‘Jobbers’ sweep out overstocks

No matter how prescient the merchandiser, every cataloger at some point ends up with overstock. While there are a range of liquidation options, including package inserts, outlet stores, and sale catalogs, more catalogers are turning to liquidators, or “jobbers,” which buy overstock from a variety of merchants, then resell the goods. According to the 1998 Catalog Age Benchmark Report on Operations, 19% of respondents are using liquidators-up 5 percentage points from 1997.

Although catalogers recover only 15-20 cents on the dollar via liquidators vs. 45-50 cents with package inserts and sale catalogs, payment from liquidators is much faster, experts say. Brooklyn, NY-based jobber Marimex Trading, for instance, buys merchandise outright from catalogers such as Spiegel, says Marimex president Leon Marcovich, and then resells it to stores or exports it overseas. For his part, Jim Davis, vice president of Santa Barbara, CA-based apparel book The Territory Ahead, arranged with liquidator Apparel Design Zone to be paid for merchandise within five business days after handing it off. With sale catalogs or inserts, the payoff can take weeks.

“It’s a solid avenue for cost recovery,” agrees Sean Linn, former vice president of inventory management and manufacturing for now-defunct cataloger Fulcrum Direct. The children’s apparel cataloger turned to a liquidator after filing for bankruptcy in July 1998.

Using liquidators has other advantages, proponents claim. For instance, selling to liquidators is “invisible” to customers, unlike the sale book option. Catalogers that rely on sale books can dilute their brand by promoting bargain prices to customers who have paid full price, or they may even “train” customers to wait for the discount book rather than to order from the regular-price catalog.

And outlet stores have a smaller payoff than liquidators. Linn says that a cataloger’s typical recovery rate from a retail outlet is 10%-about half that of a liquidator. “Places like Marshall’s want quantity, and most catalogers don’t have that quantity to liquidate,” says Joan Litle, of Chelmsford, MA, consultancy The Catalog Connection.
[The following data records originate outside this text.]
Computed values

FeNi$_2$(001) (space group P2/m) (6.0 Å thick film) was studied in GGA-PBEsol, where its density of states within about 0.2 eV of the Fermi level equals 1.017 states/eV per atom, its spin polarisation near the Fermi level equals -69.55 % and its largest spin moment on one atom equals 2.847 μB.
Within DFT-LDA, the P$_\text{S}$ defect (site 1 of 5) in Zn$_8$S$_5$Se$_3$ (space group P3m1) (6.67% P-doped) (remark: doubtful) is found to have a net spin moment of the cell of 0.000 μB and a largest spin moment on one atom of 0.000 μB.
The (100) surface of stishovite (SiO2) (space group P42/mnm) (10.6 Å film) was studied in HSE06@PBE, where its computed band gap equals 6.52 eV. Experimentally, bulk SiO2 (P42/mnm) has an optical gap of 8.75 eV (single crystal, 290 K, optical absorption threshold).
Within r2SCAN meta-GGA, CsRbO$_2$(100) (space group Imm2) (6.3 Å thick film) is found to have a mean distance to the nearest neighbour of 2.183 Å, a distance between the film's outermost nuclei of 4.327 Å and a shortest distance between two atoms of 1.499 Å.
Pd3AgCu2Sn2 (space group Pm) was studied in GGA-PBE, where its lattice constant a equals 5.018 Å, its lattice constant b equals 4.557 Å, its lattice constant c equals 5.720 Å, its density equals 10.05 g/cm³, its mean distance to the nearest neighbour equals 2.747 Å and its β of the conventional cell equals 90.04 °.
Within GGA-PBE, TiNbGe$_2$Si$_2$(100) (space group C2) (6.4 Å thick film) is found to have a density of states within about 0.2 eV of the Fermi level of 0.561 states/eV per atom.
A neutral Cd vacancy (site 3 of 6) in Cd3SSe2 (space group P3m1) (36-atom cell, from the pure elements) was studied in WC (remark: doubtful: it includes the strain energy of another functional's geometry), where its defect formation energy equals 3.93 eV.
Within HSE06@PBE, tetragonal ZrO$_2$(100) (7.2 Å thick film) is found to have a computed smallest direct gap of 5.428 eV. In experiments on ZrO2 (tetragonal, P42/nmc), the smallest direct gap is 5.87 eV (film, nanostructure, 5 nm layers in Al2O3 nanolaminate, Al2O3 absorption subtracted, optical transmission and reflection).
PdNiSi$_2$(100) (space group P2$_1$) (9.0 Å thick film) was studied in GGA-PBEsol, where its computed band gap equals 0.00 eV.
ZrMoIr$_2$Si$_2$ (space group Pmn2$_1$) was studied in MACE-MPA-0 (machine-learned potential), where its energy of formation equals -0.84 eV/atom.
HfTiVN$_3$ (space group P3m1) was studied in PET-OMat-S (machine-learned potential) (remark: without LO-TO splitting), where its top optical phonon equals 551 cm-1.
Within PBE+D3(BJ), the Cl$_\text{O}$ defect in orthorhombic HgO (on 1 of 16 sublattice sites) is found to have a lattice constant a of 6.830 Å, a lattice constant b of 5.613 Å, a lattice constant c of 3.704 Å, a mean distance from the doped site to its 2 nearest neighbours of 2.461 Å and a change in volume per atom of 3.223 %.
Within r2SCAN meta-GGA, the Ca$_\text{Na}$ defect (4-fold site) in Na$_2$CrO$_4$ (space group Cmcm) (on 1 of 12 sublattice sites) is found to have a net spin moment of the cell of 1 μB and a largest spin moment on one atom of 0.566 μB.
Within GGA-PBEsol, substitutional cesium on the rubidium site in vacancy-ordered double perovskite PtRb<sub>2</sub>Cl<sub>6</sub> (1 of 8 replaced) is found to have a lattice constant a of 9.925 Å, a mean distance from the doped site to its 12 nearest neighbours of 3.556 Å and a change in volume per atom of 1.226 %.
Within rev-vdW-DF2, a two-dimensional structure of α-GeS (4-layer stack) is found to have a cleavage energy of 0.52 J/m2.
In$_4$Al$_2$B$_2$Sb$_7$As (space group Amm2) was studied in r2SCAN meta-GGA, where its volume equals 28.2 Å³/atom.
Within LAK, the Te$_\text{P}$ defect (site 4 of 6) in Al$_4$P$_3$As (space group R3m) (16.7% Te-doped) (remark: doubtful: the moment doesn't fit the electron count, so bands are partly filled on this k-mesh) is found to have a computed widest gap near the Fermi level of 1.356 eV and a computed gap between filled and empty levels of 0.000 eV.
Within DFT-LDA, In$_2$SeS (space group Pm) is found to have a computed band gap of 0.38 eV.
Within r2SCAN meta-GGA, PdSn$_4$(001) (space group Ccce) (12.8 Å thick film) is found to have a density of states within about 0.2 eV of the Fermi level of 0.428 states/eV per atom.
Cs2GeF6 (space group Fm-3m) was studied in SevenNet-0 (machine-learned potential), where its highest zone-centre vibration of the computed cell equals 539.3 cm⁻¹.
Within GGA-PBE, the (11-20) surface of ScAlO3 (space group R3c) (5.1 Å film) is found to have a computed band gap of 3.85 eV.
Within GGA-PBEsol, MgPbO2 (space group P4/nmm) is found to have a lattice constant a of 3.979 Å and a lattice constant c of 9.101 Å.
Within GGA-PBE, RuNi2AgAl4 (space group R-3m) is found to have a density of states within about 0.4 eV of the Fermi level of 0.313 states/eV per atom.
Within PBE0, Ba6SnSiO10 (space group I-42m) (remark: doubtful: it includes the strain energy of another functional's geometry) is found to have an energy of mixing from Ba3SiO5 and Ba3SnO5 in the I4/mcm structure of 19.42 meV/atom.
Within WC, GaPO$_4$(100) (space group I$\bar{4}$) (7.4 Å thick film) (remark: doubtful: it includes the strain energy of another functional's geometry) is found to have a surface energy of 0.90 J/m2.
MgAl$_7$ (space group R$\bar{3}$m) was studied in PET-MAD-S 1.6 (machine-learned potential), where its volume equals 16.6 Å³/atom.
InCo(110) (space group Pm$\bar{3}$m) (8.7 Å thick film) was studied in GGA-PBEsol, where its computed band gap equals 0.00 eV.
Within PET-OMat-S (machine-learned potential), GaAs is found to have an energy of formation of -0.33 eV/atom. Experiment gives GaAs (F-43m) a formation enthalpy of -17 kcal/mol (298 K).
ScCoSi (space group Pnma) was studied in GGA-PBEsol, where its volume equals 14.2 Å³/atom.
LaBiAl$_2$O$_6$(100) (space group I$\bar{4}$2m) (10.7 Å thick film) was studied in GGA-PBEsol, where its ionization energy equals 6.16 eV.
Within PW91, orthorhombic PtSi(100) (space group Pnma) (11.1 Å thick film) (remark: doubtful: it includes the strain energy of another functional's geometry) is found to have a surface energy of 1.38 J/m2.
Within GGA-PBEsol, HfMo$_2$Si$_6$ (space group C222) is found to have a volume of 14.1 Å³/atom.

Simulation summary

We ran r2SCAN+rVV10 on D0c Pt3Al and found that its D(E) averaged from about 0.4 eV below to about 0.4 eV above E_F is 0.479 states/eV per atom. When tetragonal ordered Cd0.5Zn0.5GeAs2 (space group #82) is calculated with PET-OMat-S (machine-learned potential), the cell volume per atom is 25.0 Å^3/atom. When the (100) surface of tetragonal Rh8Cu (space group #139) (8.0 Å film) is calculated with r2SCAN+D3(BJ), the computed bandgap energy is 0.00 eV. We ran DFT (PBEsol) on orthorhombic Cs2Se (space group #43) and found that its cell volume per atom is 46.0 Å^3/atom. When the (100) surface of monoclinic Au3InGaSb (space group #11) (7.7 Å film) is calculated with hybrid DFT (HSE06) (remark: doubtful: the k-mesh, or the interpolation on it, may be too coarse), the work function φ is 4.32 eV. We ran DFT (r2SCAN) on bcc Cr and found that its D(E) averaged from about 0.4 eV below to about 0.4 eV above E_F is 0.684 states/eV per atom. When the (010) surface of orthorhombic Cs2CaClI3 (space group #71) (15.1 Å film) is calculated with r2SCAN+D3(BJ) (remark: doubtful: it includes the strain energy of another functional's geometry), the γ_surf is 0.20 J/m². We ran HSE03 on cubic LaMn7O12 (space group #204) and found that its maximum local spin moment is 3.685 μ_B. In the lab, LaMn7O12 (C2/m) shows an ordered moment of 3.86 μB (for Mn, the largest, on the A-site manganese, at 1.5 K, by neutron diffraction, on a powder). We ran DFT (r2SCAN) on monoclinic MoMn2Si (space group #12) and found that its elastic-constant Debye temperature T_D is 608.1 K. We ran DFT (r2SCAN) on tetragonal Mg2Au2Ag (space group #127) and found that its cell parameter a is 7.517 Å, its lattice constant c is 3.259 Å, its density is 9.927 g/cc, its avg. NN distance r_NN is 2.737 Å and its shortest nearest-neighbor distance is 2.691 Å. When monoclinic BaScCuSe3 (space group #11) is calculated with TM (remark: doubtful: it includes the strain energy of another functional's geometry), the E_f is -1.54 eV per atom. We ran DFT (r2SCAN) on orthorhombic IrB2 (space group #59) and found that its E_f is -0.11 eV per atom. When the (001) surface of orthorhombic Pb2SnS3 (space group #71) (12.4 Å film) is calculated with DFT (LDA), the electron affinity is 3.55 eV. We ran DFT (PBEsol) on cubic La3ScAl4O12 (space group #229) and found that its cell volume per atom is 10.4 Å^3/atom. When a neutral Pd vacancy (site 3 of 4) in Ta2Pd9Ga (space group P4/mmm) (24-atom cell, from the pure elements) is calculated with DFT (r2SCAN), the formation enthalpy is 2.19 eV. When the (10-10) surface of rhombohedral La4AgZn2Al (space group #166) (4.6 Å film) is calculated with DFT (PBEsol), the D(E) averaged from about 0.2 eV below to about 0.2 eV above E_F is 1.271 states/eV per atom. We ran r2SCAN+rVV10 on Fe substituting for Ru in La3Ru (space group Pnma) (1 in 8) and found that its substitutional energy is 1.61 eV. We ran DFT (r2SCAN) on a H-on-O substitution (next to 1 Sn and 2 Ti) in tetragonal Sn2TiO4 (space group #135) (1 in 16) and found that its net spin magnetisation per cell is 1 μ_B and its maximum local spin moment is 0.367 μ_B. We ran DFT (LDA) on tetragonal Hf2FePdSb2 (space group #122) and found that its E_f is -0.69 eV per atom. We ran hybrid DFT (HSE06) on a neutral vacant S site in tetragonal ordered Mg0.5Cd0.5S (space group #115) (32-atom cell) and found that its computed widest DOS gap near the Fermi level E_F is 2.873 eV and its computed ε(lowest unoccupied) − ε(highest occupied) is 2.873 eV. We ran TASK on hexagonal GaTe (space group P63/mmc) and found that its computed widest DOS gap near the Fermi level E_F is 1.085 eV and its computed ε(lowest unoccupied) − ε(highest occupied) is 1.085 eV. In experiments on GaTe (P63/mmc), the smallest direct gap is 1.45 eV (film, optical transmission). We ran DFT (r2SCAN) on tetragonal NbRu3Ge2 (space group #123) and found that its cell parameter a is 3.005 Å and its lattice constant c is 9.491 Å. When the (010) surface of Ba3Sr3Mg2 (space group Immm) (8.9 Å film) is calculated with r2SCAN+SOC (remark: doubtful: it includes the strain energy of another functional's geometry), the γ_surf is 0.39 J/m². We ran DFT (r2SCAN) on orthorhombic TaSi (space group #62) and found that its cell volume per atom is 15.2 Å^3/atom.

Consequently, they can’t negotiate the higher rates that liquidators, with their masses of product from numerous catalogers, can.

Indeed, Karen Hughes, inventory manager at Chicago-based apparel cataloger Barrie Pace, says liquidators are a good source when “you’re down to those last 30-40 units of apparel that you just can’t move. Rather than storing the merchandise in a warehouse, we turn to a liquidator.”